> Task details:
Which different terms of more than one letter, including any with digits or an underscore, have all their letters in capitals in the thread about BigQuery's fingerprint function? List each one once, in order of first appearance.

> Extract provided:
问题
BigQuery conveniently includes the FARM_FINGERPRINT
function. Here's an excerpt of the documentation for this function:
Description
Computes the fingerprint of the STRING or BYTES input using the Fingerprint64 function from the open-source FarmHash library. The output of this function for a particular input will never change.
Return type
INT64
Note that the return type is an INT64, which in bigquery is a 64-bit signed int.
However, if we look at the actual implementation of Fingerprint64, we can see right in the header file that it returns an unsigned 64-bit int.
The problem A 64 bit unsigned int has twice the maximum value of a 64-bit signed int. So half the time, FARM_FINGERPRINT will generate an output that is outside the representable range of a BigQuery INT64. In such cases, what does BigQuery do? Somehow it transform the output of Fingerprint64
to fit into the range of a signed int, but the documentation doesn't say how.
One way to do this would just let the value overflow, causing the value to wrap around into the negative range of the signed int. However, as Fingerprint64
is meant to be a portable function, that seems like a poor design, because then its output in BigQuery differs from the standard output in other systems. If this discrepancy exists, it should at least be documented with a big fat warning!
回答1:
The documentation says it uses "Fingerprint64 function from the open-source FarmHash library" but doesn't say that it's exactly the same function as it is. And since int64 in BigQuery is signed, it can't have the same values than uint64 (unsigned), so Two's complement is applied in order to make them fit taking the first bit as the signed bit. (Just as @ElliottBrossard and Conrad Lee found)

> Extracted data:
Learned estimates of DFT results for possibly hypothetical materials (not calculations):

We ran ML-r2SCAN+rVV10 with HSE06 band edges on a cubic TiIr3(110)/tetragonal copper tungsten sulfide (001) Schottky contact (remark: this method failed a lab check) and found that its n-SBH is 0.77 eV.
When P6/mmm BaAg5(0001) on P3121 AlPO4(10-10), fit 2 is calculated with ML-r2SCAN+rVV10 with HSE06 band edges (remark: this method failed a lab check), the n-SBH is 1.02 eV.
When a cubic ScRh3(100)/orthorhombic calcium scandate (001) Schottky contact is calculated with ML-r2SCAN+rVV10 with HSE06 band edges (remark: this method failed a lab check), the n-SBH is 1.61 eV.
When a hexagonal tungsten mononitride (0001)/cubic nickel oxide (100) Schottky contact is calculated with ML-r2SCAN+rVV10 with HSE06 band edges (remark: this method failed a lab check), the n-SBH is 2.23 eV.
We ran ML-r2SCAN+rVV10 with HSE06 band edges on a cubic neodymium monotelluride (100)/monoclinic yttrium orthosilicate (20-1) Schottky contact (remark: this method failed a lab check; 4f levels left out) and found that its n-SBH is 1.48 eV.
When Fm-3m Pt(100) on P21/c TiO2(111), fit 2 is calculated with ML-r2SCAN+rVV10 with HSE06 band edges (remark: this method failed a lab check), the n-SBH is 0.95 eV.
When Fm-3m Pt(111) on P-3m1 Sm2O2Se(01-11) is calculated with ML-r2SCAN+rVV10 with HSE06 band edges (remark: this method failed a lab check; 4f levels left out), the n-SBH is 1.87 eV.
When a cubic palladium(111)/rhombohedral strontium cyanamide (01-12) Schottky contact is calculated with ML-r2SCAN+rVV10 with HSE06 band edges (remark: this method failed a lab check), the n-SBH is 2.57 eV.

> Output for this task:
FARM_FINGERPRINT, STRING, BYTES, INT64